Recovery

This is the third post of a series on childhood sexual abuse, examining what recovery really means. Earlier posts are here and here.

Recovery is a word that once had an almost talismanic meaning, a power that seems to have faded. It has become folded in with the easily-used jargon of what it sometimes called Recovery Inc. That is not a cheap shot but the media-dubbed term for the wide range of recovery programmes out there, everything from the broad spread of 12-Step versions to juicing detox programmes. It is a huge machine, and I am not trying to undermine it in any way. Well-known programmes save lives every day, important numbers of lives.

The point I want to make is that a lot of us now put ourselves into so-called recovery processes without actually having decided that we want to recover. It is just another process that has to be gone through, and so the power has gone out of the word.

The burning desire to really recover is where the power lies, and it is what this post is about.

We have diluted the important truth of recovery—the profound wish to return to a normal physical or mental state after, well after what? In theory it is after anything that has taken us out of the normal state. But in practice most of us don’t even start out from this odd conceptual idea of the normal state, normal meaning balanced, healthy.

What is normal?

If a child has been sexually abused, if their entire sense of themselves in the world has been defined by an early experience of this kind of human corruption, then how do they return to a normal state if they had never experienced one in the first place?

There is such a lot of media chat about all of the many and varied levels of mental disability and scarring caused by sexual abuse at any stage. But there is a certain judgement in this, with its implication that ‘we’ who are commentating are the normal ones, passing judgement on the emotionally disabled.

We are all disabled in different ways. And we all expend much of our life energy trying to hide this from others who are equally disabled. It’s not so much the blind leading the blind, as the crippled hiding from the crippled.

The risk of putting that generic point is that it could be read as sweeping us all together into the lazy and dangerous statement: ‘Oh, we’re all damaged goods, so we just have to deal with it’. No, the point of putting what I did is that the partial, or marginal damage in all of us should make us all sympathetic, indeed empathetic, to the profound wounding in those who have vast damage to take on. We should be able to admire their survival and back their recovery rather than falling back on our need to label, box, and reject the profoundly abused as ‘too hard to deal with’ in order not to have to face the underbelly of our own human condition. We don’t even realise we’re doing it, but one of the most common phrases in use is: ‘Oh, she’ll never get over that…’ as if we have almost lost our faith in our ability to recover, to heal.
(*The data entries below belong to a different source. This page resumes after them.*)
Simulation summary

| crystal | case | theory | remark | result |
|---|---|---|---|---|
| hydroxylated α-cristobalite SiO2(101) (single silanols, 4.9 OH/nm²) | C atom (in a molecule with no bond to the surface; bonded to H and 2 N; C-N 1.33 Å) of intact adsorbed 1,2,4-triazole, coverage 0.61 per nm² | PBEsol ΔSCF on r2SCAN+rVV10 geometries | its lab check passed, but had no case like this | C 1s binding energy (referenced to the vacuum level of the adsorbate-free surface, calibrated to one measured line) 292.93 eV |
| F-terminated amorphous Al2O3 (7.2 F nm⁻²) | C atom (bonded to H, O and 2 C) of intact adsorbed iPrOH, coverage 0.90 per nm² | r2SCAN ΔSCF on r2SCAN+rVV10 geometries | its lab check passed, but had no case like this; one small patch, and a learned potential made the glass; the surface is metastable, as it has a lower form | C 1s binding energy (referenced to the vacuum level of the adsorbate-free surface, calibrated to one measured line) 293.45 eV |
| bare Ru(0001) | C atom (bonded to 3 H and Si; one of 3 alike) of intact adsorbed SiMe3(OMe), coverage 0.99 per nm² | RPBE ΔSCF on r2SCAN+rVV10 geometries | its lab check passed, but had no case like this; the hole is probably overscreened in this small cell; a charge-transfer final state, so the main line may lie higher | C 1s binding energy (referenced to the Fermi level, calibrated to one measured line) 285.09 eV |
| bare Si(100) in the p(2×2) buckled-dimer reconstruction | C atom (bonded to 2 C and O) of intact adsorbed hexafluoroacetylacetone (enol), coverage 0.85 per nm² | r2SCAN ΔSCF on r2SCAN+rVV10 geometries | its lab check passed, but had no case like this; less sure, as electrons probably drifted into a level that the hole pulls down | C 1s binding energy (referenced to the vacuum level of the adsorbate-free surface, calibrated to one measured line) 291.70 eV |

Abuse controlling the story

So, recovery becomes dependent on our belief in it, in our power to heal ourselves, to take back our story. By this I mean that someone who has been sexually abused becomes controlled by their abuser, and by the story of their abuse. It gives their abuser a terrifying power that grows bigger all the time, blowing them up into figures of absolute power, and rendering the abused powerless. Recovery requires accepting and understanding the impact of these entrenched stories. It means understanding that we, the abused, the victims, have to find a way to stop our lives from being controlled by a story that happened at a point in our lives that is over.
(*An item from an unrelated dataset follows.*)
DFT results

Formula; Case; Method; Remark; Result
elementary step SiH₃N(CH₃)₂* + * → N(CH₃)₂* + SiH₃* on Si-terminated TiSi₂(111) in the C54 phase; -; optB88-vdW//rev-vdW-DF2; not checked against measurements; ΔE_r (each adsorbed species calculated separately) -0.05 eV
acac* + CH₃CH₂OH* → Hacac* + CH₃CH₂O* on Ir(111); Hacac: acetylacetone (enol), acac: acetylacetonate; RPBE//rev-vdW-DF2; not checked against measurements; ΔE_r (each adsorbed species calculated separately) 0.44 eV
a-SiO₂ with an OH site density of 4.1 sites/nm²; reaction O-H* + hexyne → O-(hexyne·H)* (hexyne = 3-hexyne), 1.45 nm² cell; optB88-vdW//r2SCAN+rVV10; "not checked against measurements; one patch of a glass that a learned potential made; the slab has a lower form"; ΔE, separated reactants → adsorbed products, annealed surface -1.63 eV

We have to find a way to take responsibility for the truth that we are the ones still giving the story the power to control us, all day, every day.

This is a very hard truth to acknowledge, and huge support and a very dependable routine are vital in this process (this earlier post covers the five vital pillars of recovery and good mental health).
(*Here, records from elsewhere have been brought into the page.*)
First-principles data

| Formula | Symmetry | Functional | Mean atomic volume [Å³ per atom] |
|---|---|---|---|
| monoclinic Mo3W6Nb | P2_1/m, No. 11 | DFT (r2SCAN) | 16 |
| monoclinic La6TeSe2S3 | C2/m, No. 12 | r2SCAN+rVV10 | 28 |
| orthorhombic Ga4IrNiY2 | Amm2, No. 38 | DFT (r2SCAN) | 18 |
| orthorhombic Sr6Si5N2 | Pmmn, No. 59 | DFT (r2SCAN) | 25 |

First-principles data

formula & symmetry & system & method & remark & result & experiment \\
\hline
Na$_{2}$PdO$_{2}$ & Cmc2$_{1}$, No. 36 & - & DFT-r2SCAN & doubtful & hole eff. mass (directional harmonic avg.) 2.698 m0 & - \\
GdAuZn$_{2}$Ga & I-4m2, No. 119 & - & DFT-r2SCAN & - & cell volume per atom 19 A^3/atom & - \\
Ga$_{4}$Se$_{2}$Te$_{3}$S & P1, No. 1 & - & BLYP & - & calculated VBM–CBM gap 0.8 eV & - \\
Ir2CuZn & P4mm & -1.5% uniaxial strain along [100] & vdW-DF2 & - & DOS within ~0.2 eV of E$_{F}$ 0.842 states/eV per atom; average v$_{F}$ 3.230 10⁵ m/s; energy relative to the unstrained structure 1.986 meV atom⁻¹; σ (uniaxial, tension positive) -2.995 GPa & - \\
tetragonal strontium molybdate & - & +4.5% biaxial strain in the (100) plane, other dimensions held & DFT-r2SCAN & - & calculated VBM–CBM gap 4.2 eV & - \\
BiTlSe$_{3}$ & R3m, No. 160 & - & r²SCAN+D3(BJ) & - & formation energy from the elements -0.3 eV/atom & - \\
AuCu4Sn & F-43m & - & TPSS & - & DOS within ~0.2 eV of E$_{F}$ 0.357 states/eV per atom & - \\
BaLa$_{3}$Pd & Pm-3m, No. 221 & - & DFT-PBEsol & - & bulk modulus B 34 GPa & - \\
Cd2ZnSe3 & Cc & - & vdW-DF2 & - & formation energy from the elements -0.7 eV/atom & - \\
B8 barium monoxide & - & - & WC & - & calculated VBM–CBM gap 2.5 eV & BaO (phase not stated): band gap = 3.98 eV (2 K, direct, at X) \\
Ba$_{2}$HfTiRh$_{2}$As$_{4}$ & C222, No. 21 & - & DFT-HSE06 & - & cell volume per atom 23 A^3/atom & - \\
Ta$_{4}$SnC$_{2}$P & P-6m2, No. 187 & - & DFT-r2SCAN & - & cell volume per atom 15 A^3/atom & - \\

First-principles data

Formula	Symmetry	Case	Method	Volume [Å³/atom]
TaGeAs	P3212	-	HSE12s	16.2
chalcopyrite zinc tin nitride	-	+1% biaxial strain in the (001) plane	PBEsol	13.5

Calculations on DyV2B2 in Fddd with PBE yield a volume of 14.5 Å³/atom.
With LDA, we obtain for GeScSbS4 in R3m a volume of 20.5 Å³/atom.
With PBEsol+D3, we obtain for MgZn3S2Se2 in P3m1 a volume of 21.1 Å³/atom.
With r2SCAN+rVV10, we obtain for PdO8ICl in R3 a volume of 14.2 Å³/atom.
Calculations on TaIrO4 in Cmmm with r²SCAN yield a volume of 11.3 Å³/atom.
Calculations on MgZn2O3 in Cm (+2.4% isotropic strain within the (100) plane) with rigid-ion Morse (force field) yield a volume of 12.0 Å³/atom.
With PBE, we obtain for wurtzite InP in P63mc a volume of 26.3 Å³/atom. As measured, InP (F-43m) has a volume of 25.27 Å³/atom (diffraction).
With PBE, we obtain for Mn2GaAl2Ge in P4mm a volume of 15.0 Å³/atom.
DFT results

Q: What does r2SCAN's bands with HSE06's correction to the gap (without spin-orbit coupling) give for ZnScGaO4 (R3m) (temperature: 300, carriers: electrons, doping: 19)?
A: The theoretical band gap of the band structure used is 4.20 eV.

DFT results

| compound | space group | case | theory | remark | result | experimental value |
|---|---|---|---|---|---|---|
| CsCl-type MnPd | - | biaxially strained by -2% in the (111) plane | SevenNet-l3i5 (machine-learned potential) | not the ground state | strain-induced change in total energy 8.942 meV atom⁻¹; mean in-plane stress (negative in compression) -4.738 GPa | - |
| hexagonal WC | P-6m2 | +1.5% biaxial strain in the (11-20) plane, other dimensions held | PBEsol | - | theoretical VBM–CBM gap 0.00 eV | unstrained WC (P-6m2): band gap 0 eV (a metal, no gap) |
| Bi4As4Se8TeS3 | Pm | - | PET-MAD-S 1.6+D3(BJ) (machine-learned potential) | - | cell volume per atom 26.5 Å3/atom | - |
| cobalt aluminum selenide Co3Al2Se6 | R3 | uud spin arrangement | r2SCAN | - | largest local magnetic moment (spin contribution) 2.322 μB | - |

Our disabilities, our wounds, our entrenched mental stories are part of the map of who we are. To recover means finding the power to face them, fearlessly, and to accept that they are a part of who we are, the markings on our map that we have to learn to navigate. Trying to pretend that they are not there just gives them more power, the chance to lead us away from the real journey of our lives, our story, not the story of what someone else did to us. And perhaps the most important thing of all to know is that recovery is possible, and when it comes it is like being given back your life. Nothing compares to this.